The book is something that came about as a result of curiosity. I was really curious because there is so much about the legend, because his is a legend in our part of the world. So, I decided to find out more about him just beyond the stories that were being told about Okuku Udo Akpabio.
  One sad thing was that I couldn’t really find a book that chronicled his life and times unlike in the West, where you find so many things about great men, so many articles and books written about George Washington, for instance. But we couldn’t find much; just a few materials in the Calabar Museum, where I found an excerpt from a book written by one Margery Perham; she was a British writer. She stayed in Nigeria in the early 1920s.
  She wrote a book about 10 Africans and she wanted to find out about the most remarkable Africans who had done so much for their people and for the British. So, she earmarked 10 Africans and out of that was Okuku Udo Akpabio. So, there is an excerpt of her book at the Calabar Museum and a photograph of Okuku Udo Akpabio.
  So, I started poring over the articles, books and journals of these colonial administrators to try to find who knew him at the time he lived. So, that is just about how the book came about. But the book actually is on a man who lived in the late 19th century and early 20th century. This was a man that dared where others dreaded. He was somebody who had intriguing insight; he was someone who was filled with wisdom and was able to steer the affairs of his people very cleverly and acted as a bridge between the indigenous people, the Anang people and the colonialists.
  So, they found him very remarkable and useful in terms of maintaining the peace. Before he became a Warrant Chief, a chief by government Warrant, he was already a Paramount Head or clan head in Ukana. He was able to steer the affairs of his people remarkably well.
  Now, what was remarkable about this man was that he had this leadership quality right from when he was small. He was not supposed to be the clan head by lineage, but because of his wisdom and interaction with many other groups because of his business interests. When it came to choosing a leader, the people felt that this was a man that had traveled widely and gained a lot of experience in dealing with people and that this was the man they wanted to lead them in the clan.
  So, they made him a clan head and he was able to manage things very well. Remember, we’re talking about the time of slave trade. Despite the fact that this man wielded so much influence, he refused to be sucked into the greed of the slave traders. While the British and Americans had abolished slave trade, it became a hot commodity; you know, anything that is contraband sells more. So, the slave traders that were coming from the Oyo axis and the hinterland wanted to get more slaves to sell to the unscrupulous white men and local collaborators still doing it.
  One or two of them approached him urging him to use his great influence to do the business; but Udo Akpabio told them he would never lay his hands on another fellow human being and sell him or sell his brother for money and he made sure that nobody did that around his enclave. He completely frowned against it, preached against it yet he was not even a Christian or moved by Christian beliefs. He was moved by the traditional beliefs that one must be the others’ keeper.
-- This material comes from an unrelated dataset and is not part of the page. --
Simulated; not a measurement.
{"formula": "BaZrS3", "space_group": "Pnma", "property": "surface energy and band edges", "of": {"face": "(0 1 0)", "terminations": ["S, with Zr at 0.33 Å beneath it as cut", "BaS, with S at 2.17 Å beneath it as cut"]}, "method": {"name": "r²SCAN+rVV10 on a slab, with HSE06 for the band edges that are marked so", "program": "dft", "known_error": "In our tests on ten faces, ionisation energies were on average 0.4 eV off in HSE06 and 0.8 in r²SCAN, and up to 1.1 and 1.7 too low (MgO), and seven faces' affinities 0.3 and 0.4 eV off on average, and up to 0.9 and 1.2; the surface energy is untested."}, "notes": ["The band edges are the crystal's own, and leave out the face's states in the gap, which either side may hold.", "The cut breaks 12.1 Ba–S (3.16 to 3.43 Å) and 4.0 Zr–S (2.54 Å) bonds per nm², for the two new faces together.", "The slab's two sides differ, so its energy and stress are their means, and any pair of numbers is in the order of the terminations.", "The slab is bare and stoichiometric. A learned potential (PET-OMat) chose its cut and starting positions, from which r²SCAN+rVV10 relaxed it, with its middle held. A reconstruction may have been missed.", "The remaining notes are on the crystal's structure and ground state.", "The gap in r²SCAN+rVV10 is typically 20 to 30% too narrow, by our tests."], "caution": "Some of these results are doubtful; see the notes after them.", "values": {"mean_surface_energy_J_per_m2": 0.75, "ionisation_energy_eV": [6.43, 4.28], "electron_affinity_eV": [5.11, 2.95], "ionisation_energy_hse06_eV": [6.73, 4.56], "electron_affinity_hse06_eV": [4.93, 2.76], "filled_surface_states_above_valence_top_eV": 0.96, "mean_tensile_surface_stress_averaged_over_directions_N_per_m": 0.9, "outer_atoms_move_out_from_slab_middle_A": [{"S": 0.03}, {"Ba": -0.34, "S": 0.08}]}, "structure": {"cell": {"a": 7.098, "b": 9.993, "c": 7.011}, "sites": [["Ba", "4c", 0.0467, 0.25, 0.4902], ["Zr", "4a", 0, 0, 0], ["S", "4c", 0.4951, 0.25, 0.5633], ["S", "8d", 0.2105, 0.533, 0.7105]], "relaxed_in": "r²SCAN+rVV10", "starting_structure": "a calculated one from the Materials Project", "slab": {"atoms": 60, "thickness_A": 30.0, "surface_cell": {"a": 7.01, "b": 7.1, "gamma": 90.0}}}, "ground_state": {"method": "r²SCAN+rVV10", "program": "dft", "energy_above_hull_meV_per_atom": 0, "magnetic_order": "none"}, "notes_on_the_results": {"notes": ["The slab has a gap of at most 0.2 eV, because its faces have states of their own or charge passes between them. Moments or a larger reconstruction could widen the gap and lower the energy."]}, "run_times": {"this_property": ["The learned potential PET-OMat, first guess at the structure, which DFT may not use (20 atoms): 12 s on 4 vCPUs (AMD EPYC).", "The learned potential PET-OMat, screening and relaxations of candidate slabs, 3 runs (at most 128 atoms): from 69 s (1 face) to 8.1 min (12 faces) on 16 vCPUs (AMD EPYC), summing to 11 min.", "r²SCAN+rVV10 relaxation in a fixed cell (40 atoms, 6 k-points, cell with vacuum, 6 steps): 1.7 min on 4 vCPUs (AMD EPYC).", "r²SCAN+rVV10 relaxation in a fixed cell, 5 runs (cell with vacuum): from 36 s (40 atoms, 9 k-points, 7 steps) to 1.9 min (60 atoms, 16 k-points, 8 steps) on 16 vCPUs (AMD EPYC), summing to 5.0 min.", "r²SCAN+rVV10 single point, 7 runs: from 14 s (20 atoms, 36 k-points) to 1.9 min (40 atoms, 9 k-points, cell with vacuum) on 4 vCPUs, summing to 4.3 min.", "r²SCAN+rVV10 single point, 7 runs (cell with vacuum): from 16 s (40 atoms, 9 k-points) to 70 s (60 atoms, 16 k-points) on 16 vCPUs (AMD EPYC), summing to 4.0 min.", "r²SCAN+rVV10 single point with band energies, 3 runs (60 atoms, cell with vacuum): from 68 s to 94 s (both of those: 9 k-points, bands at 14 k-points) on 16 vCPUs (AMD EPYC), summing to 4.2 min.", "r²SCAN+rVV10 single point with band energies, 2 runs (20 atoms, bands at 1 k-point): 16 s (3×3×3 k-mesh) and 21 s (32 k-points) on 4 vCPUs (AMD EPYC).", "HSE06 single point with band energies (20 atoms, 32 k-points, bands at 4 k-points): 31 s on 32 vCPUs (AMD EPYC).", "HSE06 single point, 3 runs (40 atoms, cell with vacuum): from 9.8 min (4 k-points) to 22 min (9 k-points) on 16 vCPUs (AMD EPYC), summing to 41 min.", "Together these used 18 vCPU-hours.", "These runs were for 3 cuts of its faces together."]}}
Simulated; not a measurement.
{"formula": "HgCdAsBr", "space_group": "Pmma", "property": "dielectric response", "method": {"name": "r²SCAN perturbation theory for the field, and r²SCAN+rVV10 finite displacements for the vibrations, at 0 K", "program": "dft", "known_error": "In our tests against measurements, in r²SCAN, electronic permittivities of main-group and closed-shell compounds were typically 4% too high (65 crystals), and static ones under 20 were 4% off (85, mostly measured at room temperature)."}, "notes": ["The indices and the reflectance, at normal incidence, hold well below the gap and above the vibrations, and the polarisability is by Clausius and Mossotti's relation. A single permittivity is a mean over directions, and the single index and the reflectance follow from the mean electronic permittivity. The principal indices are listed lowest first, and the birefringence is their spread.", "Tensors have x along a and y in the plane of a and b, and a Born tensor is that of the atom at its site's listed position, with a row for each direction of the field. An element's sites are numbered in the structure's order.", "The listed frequencies are harmonic, at Γ and transverse, with each degenerate set given once. Stability away from Γ wasn't calculated.", "The values leave out spin–orbit coupling.", "The remaining notes are on the crystal's structure and ground state.", "The gap in r²SCAN+rVV10 is typically 20 to 30% too narrow, by our tests."], "structure": {"cell": {"a": 10.923, "b": 4.72, "c": 9.442}, "sites": [["Hg", "2a", 0, 0, 0], ["Hg", "2e", 0.25, 0, 0.2679], ["Cd", "4j", 0.0747, 0.5, 0.7146], ["As", "4i", 0.0215, 0, 0.2652], ["Br", "2f", 0.25, 0.5, 0.5108], ["Br", "2f", 0.25, 0.5, 0.9325]], "relaxed_in": "r²SCAN+rVV10", "starting_structure": "a calculated one from the Materials Project"}, "values": {"static_permittivity": 9.79, "electronic_permittivity": 6.27, "ionic_permittivity": 3.52, "refractive_index": 2.5, "principal_refractive_indices": [2.396, 2.535, 2.579], "birefringence": 0.184, "reflectance_below_the_gap": 0.184, "electronic_polarisability_Å3_per_formula_unit": 18.5, "static_permittivity_tensor": [[10.4, 0, 0], [0, 10.7, 0], [0, 0, 8.25]], "electronic_permittivity_tensor": [[6.65, 0, 0], [0, 6.43, 0], [0, 0, 5.74]], "born_charges_e": [{"site": "Hg1", "mean": 0.94, "tensor": [[0.67, 0, 0.62], [0, 0.3, 0], [0.1, 0, 1.85]]}, {"site": "Hg2", "mean": 1.14, "tensor": [[2.35, 0, 0], [0, 0.14, 0], [0, 0, 0.92]]}, {"site": "Cd", "mean": 2.13, "tensor": [[2.22, 0, -0.14], [0, 2.53, 0], [-0.6, 0, 1.63]]}, {"site": "As", "mean": -1.36, "tensor": [[-1.33, 0, -0.21], [0, -1.64, 0], [0.04, 0, -1.12]]}, {"site": "Br1", "mean": -1.87, "tensor": [[-2.18, 0, 0], [0, -1.06, 0], [0, 0, -2.38]]}, {"site": "Br2", "mean": -1.73, "tensor": [[-2.62, 0, 0], [0, -1.16, 0], [0, 0, -1.41]]}], "infrared_active_frequencies_cm-1": [24, 33, 34, 47, 50, 51, 59, 62, 68, 69, 90, 92, 106, 119, 134, 157, 212, 222, 228, 242, 246], "permittivity_that_each_adds": [0.01, 0.0, 0.02, 0.58, 0.01, 0.32, 0.01, 0.32, 0.18, 0.03, 0.01, 0.11, 0.48, 0.35, 0.55, 0.23, 0.01, 0.0, 0.03, 0.19, 0.08], "other_optical_frequencies_cm-1": [21, 24, 25, 26, 40, 44, 50, 50, 57, 62, 62, 84, 87, 107, 120, 145, 150, 172, 176, 207, 231, 236, 238, 243], "highest_polar_longitudinal_frequency_cm-1": 253}, "ground_state": {"method": "r²SCAN+rVV10", "program": "dft", "energy_above_hull_meV_per_atom": 27, "magnetic_order": "none"}, "notes_on_the_results": {"notes": ["Light that passes straight through the layers has indices of 2.535 and 2.579, which differ by 0.044.", "For a field straight across the layers the static permittivity is 8.25. Of the 3.52 that the ions add to the mean permittivity, 0.58 comes from the vibration at 47 cm⁻¹ (kinetic energy 61% Hg, 26% Br and 10% Cd), 0.55 from that at 134 cm⁻¹ (55% Br and 44% Cd) and 0.48 from that at 106 cm⁻¹ (74% Br and 24% Cd). The polar vibrations' mean frequency, weighted by what each adds and taken over inverse squares, is 74 cm⁻¹. That leaves out those under 47 cm⁻¹, which together add only 0.03.", "The lowest optical vibration's kinetic energy is 43% Cd, 33% Hg and 24% As, and the highest one's 68% As and 31% Hg.", "The structure's symmetry forbids piezoelectricity."]}, "run_times": {"this_property": ["r²SCAN+rVV10 finite-difference Γ-point phonons with their ground state (16 atoms, 36 k-points): 98 s on 16 vCPUs (AMD EPYC).", "r²SCAN DFPT permittivity and Born charges with their ground state (16 atoms, 36 k-points, 200-point k-mesh for the density and further k-points of its own for the field's response): 2.8 min on 16 vCPUs (AMD EPYC).", "Together these used 71 vCPU-minutes."]}}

  Ironically, although he was not educated, he encouraged his sons to gain Western education. He was intrigued by the white man; he felt that if the white man is somebody that know so much, then he saw the sense in his sons learning the ways of the white man. The governor is not the first prominent Akpabio we are having; he is building on history. If you remember Ibanga, the Minister and Premier in the former Eastern Region, who passed the motion for the setting up of University of Nigeria, Nnsuka, when he was the Minister for Education in the Eastern Region. Akpabio Hall is named after him in that university. That was one of the man’s direct sons.
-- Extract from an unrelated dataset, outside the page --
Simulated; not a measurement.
{"formula": "Ca3LaRh8", "space_group": "R3m", "property": "relaxed structure and formation energy", "method": {"name": "r²SCAN", "program": "dft", "known_error": "On alloys and other crystals with few anions or none in our tests, it missed measured formation enthalpies by 0.05 eV per atom and volumes by 1.5% on average. Its competing phases and elements may have used any of our builds. Put on one zero, their energies agreed within 0.13 meV per atom in nine of ten, but about one magnetic run in fifty ended in another state."}, "notes": ["A learned potential took the relaxation's first steps, and DFT finished it. No distortion of lower symmetry was looked for, except any that an order of spins or orbitals brings, so the crystal may be unstable against one.", "The hull is built from a list of measured and predicted phases of these elements, in the same method. Most of those were relaxed by a learned potential and then loosely by DFT, which in a few left the potential's cell as it was.", "In our tests the cohesive energies of 22 transition metals missed by 0.4 eV per atom on average, and a compound carries its elements' errors in proportion.", "The states at the Fermi level are averaged over about 0.1 eV.", "A label such as Ca1 counts that element's sites, in the structure's order.", "The formation energy is relative to fcc Ca, double hcp La and fcc Rh.", "Our list of phases has no other structure of this formula, so none was compared."], "values": {"formation_energy_eV_per_atom": -0.516, "energy_above_hull_meV_per_atom": 4, "cohesive_energy_eV_per_atom": 4.99, "band_gap_eV": 0.0, "states_at_fermi_level_per_eV_per_atom": 0.91, "unenhanced_sommerfeld_coefficient_mJ_per_K2_per_mol_of_atoms": 2.15, "density_g_per_cm3": 8.35, "volume_Å3_per_atom": 17.93, "magnetic_order": "none", "dimensions_of_bonding": 3, "is_polar": true, "nearest_neighbours_Å": {"Rh–Rh": 2.66, "Ca–Rh": 3.07, "La–Rh": 3.13}, "neighbours": {"Ca1": "12 Rh (6 at 3.11, 3 at 3.14 and 3 at 3.19 Å), 1 Ca at 3.22 Å and 3 La at 3.29 Å", "Ca2": "12 Rh (3 at 3.11 and 9 at 3.13 Å) and 4 Ca (1 at 3.22 and 3 at 3.25 Å)", "Ca3": "12 Rh (3 at 3.07, 3 at 3.12 and 6 at 3.15 Å), 3 Ca at 3.25 Å and 1 La at 3.31 Å", "La": "12 Rh (9 at 3.13 and 3 at 3.15 Å) and 4 Ca (3 at 3.29 and 1 at 3.31 Å)", "Rh1": "6 Rh (3 at 2.67 and 3 at 2.69 Å), 3 La at 3.13 Å and 3 Ca at 3.14 Å [icosahedron]", "Rh2": "6 Rh at 2.66 Å and 6 Ca (3 at 3.12 and 3 at 3.13 Å) [icosahedron]", "Rh3": "6 Rh (1 at 2.66, 3 at 2.67 and 2 at 2.68 Å), 5 Ca (1 at 3.07, 2 at 3.11 and 2 at 3.13 Å) and 1 La at 3.15 Å [icosahedron]", "Rh4": "6 Rh (1 at 2.66, 4 at 2.67 and 1 at 2.69 Å), 4 Ca (1 at 3.11, 2 at 3.15 and 1 at 3.19 Å) and 2 La at 3.13 Å [icosahedron]"}, "lowest_mixture_of_other_formulas": [{"formula": "CaLaRh4", "space_group": "F-43m", "share_of_atoms": 0.5, "formation_energy_eV_per_atom": -0.591, "structure_is_from": "Alexandria"}, {"formula": "CaRh2", "space_group": "P6_3/mmc", "share_of_atoms": 0.5, "formation_energy_eV_per_atom": -0.448, "structure_is_by_analogy": true}], "energy_above_that_mixture_meV_per_atom": 4}, "structure": {"cell": {"a": 5.342, "c": 26.12}, "sites": [["Ca", "3a", 0, 0, 0], ["Ca", "3a", 0, 0, 0.1231], ["Ca", "3a", 0, 0, 0.4955], ["La", "3a", 0, 0, 0.6224], ["Rh", "3a", 0, 0, 0.3105], ["Rh", "3a", 0, 0, 0.8101], ["Rh", "9b", 0.1664, 0.8336, 0.394], ["Rh", "9b", 0.1667, 0.8333, 0.893]], "relaxed_in": "r²SCAN", "before_relaxation": {"source": "a calculated one from the Alexandria database", "space_group": "R3m", "cell": {"a": 5.376, "c": 26.446}, "sites": [["Ca", "3a", 0, 0, 0], ["Ca", "3a", 0, 0, 0.1228], ["Ca", "3a", 0, 0, 0.4953], ["La", "3a", 0, 0, 0.6221], ["Rh", "3a", 0, 0, 0.3103], ["Rh", "3a", 0, 0, 0.81], ["Rh", "9b", 0.1666, 0.8334, 0.3936], ["Rh", "9b", 0.1666, 0.8334, 0.893]]}}, "notes_on_the_results": {"notes": ["The relaxed crystal is itself among the listed phases, one from Alexandria.", "No lower state came from starting with parallel or opposed spins."]}, "run_times": {"relaxation_and_ground_state": ["The learned potential PET-MAD, first guess at the structure, which DFT may not use (12 atoms): 10 s on 4 vCPUs (Intel Xeon).", "r²SCAN single point, 21 runs (12 atoms): from 18 s (196 k-points, light settings) to 45 s (196 k-points, spin-polarised, light settings) on 4 vCPUs (AMD EPYC), summing to 12 min.", "r²SCAN single point, 2 runs (12 atoms, 196 k-points, spin-polarised, light settings): 21 to 22 s each on 16 vCPUs.", "r²SCAN relaxation (12 atoms, 196 k-points, 4 steps): 11 s on 16 vCPUs (AMD EPYC).", "r²SCAN single point with band energies (12 atoms, 242 k-points, bands at 98 k-points): 18 s on 16 vCPUs (AMD EPYC).", "Together these used 70 vCPU-minutes."]}}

  There are several Akpabios, great professionals; I just wanted something of a legacy, what makes this family thick. In my opinion, the Akpabios are the largest stock of one single entity with great professionals, with leadership qualities and attributes in everything that they do. So, I’m saying to the world, ‘look at the man, look at what he did’. He was a farmer, who had a lot of farmlands; he cultivated them and traded with the produce.
  But what made him great was that he was a leader; he was Justice of the Peace; he was a judge in the colonial court. The colonialists wanted someone who had a structure already on the ground, who could influence people and they made him the President of the Native Court. He was the first Paramount Ruler of Ikot Ekpene area; indeed, he was a very powerful man.
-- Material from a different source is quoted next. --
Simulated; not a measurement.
{"formula": "MgCrVO4", "space_group": "Imma", "property": "orbital make-up of the electronic states", "method": {"name": "r²SCAN+U (U = 1 eV on Cr and 1 eV on V), with Löwdin's projections of the states", "program": "our DFT code", "known_error": "In our tests on eleven compounds of Cr to Ni, VASP's U, which acts on other orbitals than our DFT code's, gave the d states 1 to 9 points more of the valence edge, in one made the lowest empty state another band's, and moved the d states' centre up by up to 0.4 eV and the anion's p down by up to 0.6 in the five where those were compared, while another choice of orbitals often changes a share by 10 to 60% of itself."}, "notes": ["Our DFT code projects the states on free atoms' orbitals, made orthogonal by Löwdin's method, and our own script averages over energy, so counts and shares are approximate.", "A shell's centre is the mean energy of the middle 80% of its filled states, over all its element's atoms, and its marks are the means around their 10% and 90% points. Its count includes its share of the bonds, so a formally empty shell has one too.", "What a shell has below the lowest energy that is counted, as in the 2s bands of N, O and F, is left out, so its count can be short.", "Energies are from the valence-band top, and states are counted down to −12 eV. A shell may have gaps between its marks, so its centre is a mean and needn't be a level. Weight in a distant band can pull a mark far out, and the centre too.", "The U lowers the filled states of the shell that it acts on and raises the empty ones, so these figures depend on its size.", "The shares of the highest filled and the lowest empty state are means over any states that are degenerate with them. Those within 0.3 eV can differ, since a flatter band nearby can outweigh that state.", "The rest of the states lies in shells that aren't named, such as most elements' outer s, or in no orbital, as between the atoms. Most metals' empty p shells aren't projected on, so their neighbours' counts and shares take in part of that weight.", "The remaining notes are on the crystal's structure and ground state.", "In our tests on oxides, the gap in r²SCAN with a U missed measured ones by 0.5 eV on average, and was about as often too wide as too narrow.", "r²SCAN+U can choose the wrong magnetic order, or give one to a crystal that really has none."], "caution": "The crystal's structure or ground state is in some doubt; see the notes after the results.", "structure": {"cell": {"a": 5.907, "b": 5.941, "c": 8.407}, "sites": [["Mg", "4e", 0, 0.25, 0.6263], ["Cr", "4a", 0, 0, 0], ["V", "4c", 0.25, 0.25, 0.25], ["O", "8h", 0, 0.0201, 0.2384], ["O", "8i", 0.2268, 0.25, 0.0075]], "relaxed_in": "r²SCAN+U (U = 1 eV on Cr and 1 eV on V)", "starting_structure": "a calculated one from the Materials Project"}, "values": {"filled_shells": {"Cr 3d": {"electrons_per_atom": 4.1, "centre_eV": -3.05, "lower_mark_eV": -6.1, "upper_mark_eV": -1.2}, "V 3d": {"electrons_per_atom": 3.1, "centre_eV": -2.45, "lower_mark_eV": -6.0, "upper_mark_eV": -0.2}, "O 2p": {"electrons_per_atom": 5.2, "centre_eV": -4.46, "lower_mark_eV": -6.2, "upper_mark_eV": -2.6}}, "shares_within_0.3_eV_of_the_valence_band_top_percent": {"V 3d": 75, "O 2p": 22, "Cr 3d": 1, "the rest": 2}, "shares_within_0.3_eV_of_the_conduction_band_bottom_percent": {"V 3d": 82, "O 2p": 12, "Cr 3d": 3, "the rest": 2}, "shares_of_the_highest_filled_state_percent": {"V 3d": 68, "O 2p": 30, "the rest": 2}, "shares_of_the_lowest_empty_state_percent": {"V 3d": 82, "O 2p": 9, "Cr 3d": 6, "the rest": 3}, "other_spins_edge_below_the_valence_band_top_eV": 0.72, "other_spins_edge_above_the_conduction_band_bottom_eV": 0.97, "top_and_bottom_have_opposite_spins": false}, "ground_state": {"method": "r²SCAN+U", "program": "our DFT code", "energy_above_hull_meV_per_atom": 5, "magnetic_order": "ferrimagnetic"}, "notes_on_the_results": {"notes": ["The remaining notes are on the crystal's structure and ground state.", "The electrons with a U may settle in several states, and this is the lowest that a search found in this cell."]}, "run_times": {"this_property": ["Our DFT code, r²SCAN+U single point with density of states (14 atoms, 5×5×5 k-mesh, 12×12×12 k-mesh for the density of states, spin-polarised): 66 s on 16 vCPUs (AMD EPYC)."]}}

  He dared because these were things that were not common, not usual at the time; he wasn’t hindered by boundaries. He wanted people to move beyond the frontiers and embrace Christianity; his children went to Methodist School; he dared because he rose beyond the traditional norms. He strengthened these institutions for his own use. The book also talks about the traditional institutions at that time. How did they work? How was the culture of the people shaped? It’s a book that talks about the advent of the British and how the people managed the advent of the British.
  A biography talks about a person; this is my own perception of the man from the materials I have gathered. I just told the story as I know it. The book is not all about his greatness; it’s also about his weakness as a normal human being. He had challenges and many ups and downs. The larger picture is that this was a man that left an enduring legacy, which you can see today in his offsprings.
  Writing a biography is very challenging. Fortunately, the Aro people have more books written about them. So, what I had from them and from Rev. Grooves, a white missionary of the Methodist extraction, who came during the time of Okuku Udo Akpabio; he had a very detailed account the Africans. I took Rev. Gooves’ book and those of the Aro people; I didn’t make any judgment about what happened. I just wrote the account about what happened. I just want people to look at this book and make their own judgment about it.
  But more importantly, I just loved Okuku Udo Akpabio because at that early time, he saw the need for education and he encouraged his people to go to school. You see that it has helped. He inspired people to go to school; even one of his daughters at that time went to school in spite of the ridicule. He had the insight to do what was right.